The 7th Annual ACMHE Conference:
Building Just Communities
October 8 – 11, 2015
Howard University, Washington, DC
Proposals accepted through Friday, May 15, 2015
Call for Proposals
The 7th Annual Association for Contemplative Mind in Higher Education Conference will explore contemplative approaches to creating and sustaining just communities: approaches that foster connection while recognizing and honoring difference, with a commitment to the common flourishing of all. These approaches should examine the profound ways in which our social locations within higher education–based on age, gender, sexual orientation, discipline, ability, religion, race, social/economic class, nationality, contemplative tradition–affect and are affected by differing levels of advantage or disadvantage. As we recognize our interdependence and our responsibilities to one another, we can cultivate more ethical, compassionate, and more socially just communities.
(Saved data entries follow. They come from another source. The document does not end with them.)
# Estimates from a network trained on simulations for known or invented materials (not calculations)

## Al2TeSe2 (#109), neutral Al vacancy (V_Al), Al-rich
ML-r2SCAN+rVV10 results
defect formation enthalpy ΔH_f: 3.79 eV

## Mg2Si2AsP3 (C2), (30-1) surface
ML-r2SCAN results
γ_surf: 0.90 J m⁻²

## Yb3Ge5 contact to GaAs (110)
ML-r2SCAN results
γ_int: 0.05 J m⁻²

## amorphous Lu6Se67S27
ML-r2SCAN+rVV10 results
remark: a learned potential made the glass
formation energy per atom (E_form): -0.05 eV per atom

## ZrO2 (zirconia) (#14), Sb incorporated on the O sublattice (Sb_O)
ML-r2SCAN with HSE06 band edges results
remark: further charges may be stable
ε(+1/0) − E_v: 3.16 eV

## Os3PtO11 (#62)
ML-r2SCAN results
direction-averaged coefficient of linear thermal expansion (CLTE) at 300 K: 5.5 10⁻⁶/K

## Zr2W2O7 (#227)
ML-HSE06 results
optical permittivity ε_opt: 6.40

## YSF (P4/nmm), Cl on F's site
ML-r2SCAN with HSE06 band edges results
remark: further charges may be stable
acceptor ionization energy (0/-1): 2.99 eV

## CaF2 (110) with a CaNb2O6 (100) overlayer
ML-r2SCAN+rVV10 results
remark: this method failed a lab check
work per unit area to separate the interface into two free surfaces: 1.28 J m⁻²

## WIr on ZnO(000-1)
ML-r2SCAN with HSE06 band edges results
remark: this method failed a lab check
barrier height Φ_Bn: 0.17 eV

## Li3CuI4 (I-42m)
ML-r2SCAN+rVV10 results
effective mass of holes: 3.3 m_e

## Cd2InAlSb2Te2 (#5)
ML-HSE06 results
optical permittivity ε_opt: 9.3

## MoC (10-10)/rhombohedral MoS2 (0001)
ML-r2SCAN+rVV10 with HSE06 band edges results
remark: this method failed a lab check
barrier height Φ_Bn: 0.90 eV

## Fe3PtP4 (Pm), (102) surface
ML-r2SCAN results
E_vac − E_F: 5.06 eV

## Hf0.5Al0.24La0.17Sr0.09O0.749N0.638 glass
ML-r2SCAN+rVV10 results
remark: a learned potential made the glass
mass density: 7.29 g/cm^3

## BAs (111)B/SnO2 (110) junction
ML-r2SCAN+rVV10 with HSE06 band edges results
valence band discontinuity ΔE_v (positive if higher in the film): 3.09 eV

## TaNS (#166)
ML-r2SCAN+rVV10 results
predicted E_gap: 0.94 eV

## Fe(110) on LiF(001) (rock salt structure)
ML-r2SCAN+rVV10 results
remark: this method failed a lab check
reversible work per unit area to separate the interface into two free surfaces: 0.40 J m⁻²

## YZrCo (#11)
ML-r2SCAN results
intraband plasma frequency: 2.32 eV

## V (100) with a Sn (101) overlayer
ML-r2SCAN+rVV10 results
remark: this method failed a lab check
work per unit area to separate the interface into two free surfaces: 3.09 J m⁻²

## amorphous Al53Sb35Sc12 oxide
ML-HSE06 results
remark: a learned potential made the glass
predicted E_gap (incl. tail states): 4.31 eV

## Cu4FeGa2 (#166)
ML-r2SCAN, quasi-harmonic to first order results
r2SCAN-calculated average linear thermal expansivity at T = 300 K: 18.4 10⁻⁶/K

## Sr3Ti2Mn10BiH6O28 (#11)
ML-r2SCAN+U+rVV10 results
predicted E_gap: 0.97 eV

## AlSb/In0.1875Ga0.8125As0.375Sb0.625 (substrate: AlSb(110))
ML-HSE06 + spin-orbit coupling results
remark: this method failed a lab check
valence band discontinuity ΔE_v (positive if higher in the first layer): -0.37 eV

## Si0.0625Ge0.875Sn0.0625/Si0.59375Ge0.40625 on Si(001)
ML-HSE06 + spin-orbit coupling results
remark: this method failed a lab check
valence band discontinuity ΔE_v (positive if higher in the first layer): 0.70 eV

## ruthenium containing dissolved palladium at 550 kelvin
ML-r2SCAN results
intergranular segregation free energy: -0.39 eV

## Hf2GeO6 (#163)
ML-r2SCAN results
heat of formation: -3.02 eV per atom

## Mg4Cd3HgPt9 (#25)
ML-r2SCAN results
predicted E_gap: 0.00 eV

## 49.5Al2O3·27.6Ta2O5·13.3Nb2O5·9.5SiO2 glass
ML-r2SCAN+rVV10 results
remark: a learned potential made the glass
formation energy per atom (E_form): -3.07 eV per atom

## YCaAgGa (#216)
ML-r2SCAN results
bulk modulus: 56 GPa

## Co81Hf4P15 glass
ML-r2SCAN results
remark: a learned potential made the glass
formation energy per atom (E_form): -0.10 eV per atom

## 67.5GeO2·32.5Al2O3 glass
ML-r2SCAN results
remark: a learned potential made the glass
static k value: 8.1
formula  space group  system  method  remark  result
interface between In$_3$Os and amorphous SiO$_2$  -  -  ML-r²SCAN  a learned potential made the glass; this method failed a lab check  effective work function of the metal on the dielectric 4.06 eV
Hf2Ti6GaMo3C4  Cmcm  (130) surface  ML-PBEsol  -  work function 4.09 eV
RbPaOSe2  P21/m  (100) surface  ML-r²SCAN  -  γ$_{surf}$ 0.17 J m-2
Al2ZrGe  Fm-3m  (331) surface  ML-r²SCAN  -  γ$_{surf}$ 0.75 J m-2
TiN (100) contact to ML ZrSe$_2$  -  -  ML-r2SCAN+rVV10 with HSE06 band edges  this method failed a lab check  n-type SBH 0.18 eV
NbW$_3$  #164  (0001)-oriented surface  ML-r²SCAN  -  γ$_{surf}$ 3.52 J m-2
PtV$_2$TiN  #123  neutral N vacancy (Vac$_{\mathrm{N}}$), N-rich growth conditions  ML-r²SCAN  -  defect formation energy 3.84 eV
interface between largely disordered LuTi and amorphous HfSiO$_4$, with 2 O/nm² at the interface  -  -  ML-r²SCAN  a learned potential made the glass  unrelaxed W$_{ad}$ 3.65 J m-2
amorphous Co51Sr49 oxynitride with 33% N  -  -  ML-r2SCAN+rVV10  a learned potential made the glass  formation energy E$_f$ -1.76 eV/atom
Hf3TaN4  Pm-3m  -  ML-r²SCAN  -  electrical resistivity at 300 K 19.3 uOhm cm
amorphous Te81Ti12La7 oxide  -  -  ML-r²SCAN  a learned potential made the glass  ε$_s$ 23.2
Fe(110) on HfO2(100) (polar orthorhombic hafnia structure)  -  -  ML-r2SCAN+rVV10 with HSE06 band edges  -  n-type SBH 1.93 eV
interface between Pd$_3$Ni and amorphous HfO$_2$  -  -  ML-r²SCAN  a learned potential made the glass; this method failed a lab check  effective work function of the metal on the dielectric 4.79 eV
(SiO$_2$)$_{0.93}$(Y$_2$O$_3$)$_{0.07}$ glass  -  -  an ML model of a learned potential  -  ρ 2.52 g/cm^3
amorphous Si$_{0.7}$Nb$_{0.3}$O$_{2.15}$/GaAs stack  -  -  ML-r2SCAN with hybrid band edges  a learned potential made the glass; this method failed a lab check  conduction-band offset ΔE$_c$ (barrier for electrons) 1.64 eV
CdSe$_{0.875}$Te$_{0.125}$/InAs$_{0.375}$P$_{0.625}$ interface, (001) orientation, at the in-plane lattice constant of InP  -  -  ML-HSE06+SOC  this method failed a lab check  CBO (second layer − the first layer) 0.10 eV
Tc$_4$Sb$_3$O$_2$  #123  -  ML-r²SCAN  -  estimated band gap 0.00 eV
C$_4$H$_{10}$Cl$_2$S$_2$Be  #14  -  ML-r2SCAN+rVV10  -  hole effective mass 6.6 mₑ
Cu$_2$Y$_2$O$_5$  #55  (1 1 0)-oriented surface, from the bulk band edges  ML-HSE06  -  VBM depth below vacuum 5.41 eV
Ag$_2$IrY$_3$  #63  -  ML-r²SCAN  -  Drude plasma frequency 3.21 eV
CsSi3P2  Amm2  (100) surface  ML-r2SCAN+rVV10  -  γ$_{surf}$ 0.43 J m-2
Pd$_{14}$Sn$_8$Ga$_7$Cd$_3$Sr$_7$  #4  -  ML-r²SCAN  -  Drude plasma frequency 3.30 eV
SiSe$_2$ (110) covered by Sn (100)  -  -  ML-r2SCAN+rVV10  this method failed a lab check  ideal work of separation 0.23 J m-2
CsRbOsO4  I-4  Fe on Os's site  ML-HSE06  further charges may be stable  (+1/0) charge transition level above the VBM 0.45 eV
SnZnSbP  #9  -  ML-r²SCAN  -  incompressibility 59 GPa
La$_2$Te$_5$  #12  (0 0 1)-oriented surface  ML-r²SCAN  -  VBM depth below vacuum 5.33 eV
Al$_{0.75}$Y$_{0.17}$Si$_{0.08}$O$_{0.955}$N$_{0.39}$ glass  -  -  ML-r2SCAN with HSE06's shift  a learned potential made the glass; this method failed a lab check  estimated Tauc gap 4.68 eV
C2/m Sr2Ru3O10(100) on I4/mmm Bi2O2Te(103)  -  -  ML-r2SCAN+rVV10  this method failed a lab check  ideal work of separation 0.94 J m-2
YRbS$_2$  #166  temperature: 300 K  ML-r2SCAN+rVV10  -  monoisotopic lattice thermal conductivity 4.9 W/m-K
KS2Se3  Pnma  V on Se's site  ML-DD-RSH-CAM  further charges may be stable  (+1/0) charge transition level above the VBM 0.88 eV
Al$_{0.25}$Ga$_{0.75}$As$_{0.4375}$Sb$_{0.5625}$/In$_{0.25}$Al$_{0.75}$As$_{0.3125}$Sb$_{0.6875}$ interface, (110) orientation, at the in-plane lattice constant of Al$_{0.0625}$Ga$_{0.9375}$Sb  -  -  ML-HSE06+SOC  this method failed a lab check  VBO (first layer − the second layer) 0.22 eV
interface between crystalline Zr$_3$SrC$_4$ and amorphous Al$_2$O$_3$, with 7 O/nm² at the interface  -  -  ML-r²SCAN  a learned potential made the glass  unrelaxed W$_{ad}$ 1.90 J m-2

We often see contemplative approaches as practices focused inward, as forms of self-inquiry and reflection for fostering intrapersonal development. However, we also know that they arise out of and influence broader human relations, developing and sustaining greater interpersonal connection. What is this connection? How can interpersonal connection be nurtured, especially in the service of social justice and the creation of “beloved communities” like those envisioned by Josiah Royce and the Rev. Dr. Martin Luther King, Jr.?
Presentation proposals might address questions such as:
- How can we use contemplative approaches to create beloved community in our institutions of higher education?
- What have social movements (past and present) taught us about building just communities and the use of contemplative practices in creating a just world?
- How can contemplative practices help us honor differences between us, recognizing the sociopolitical dynamics that so often accompany those differences?
- What is the responsibility of contemplative pedagogy with regard to social justice initiatives/movements?
- How can contemplative communities do the work of unsettling oppression, both within the communities and outside of them? How can we be guided by the work of contemplative and spiritually-based communities throughout history?
- How can we inspire students to engage in just community building through contemplative pedagogy?
- How can these initiatives more effectively engage marginalized students?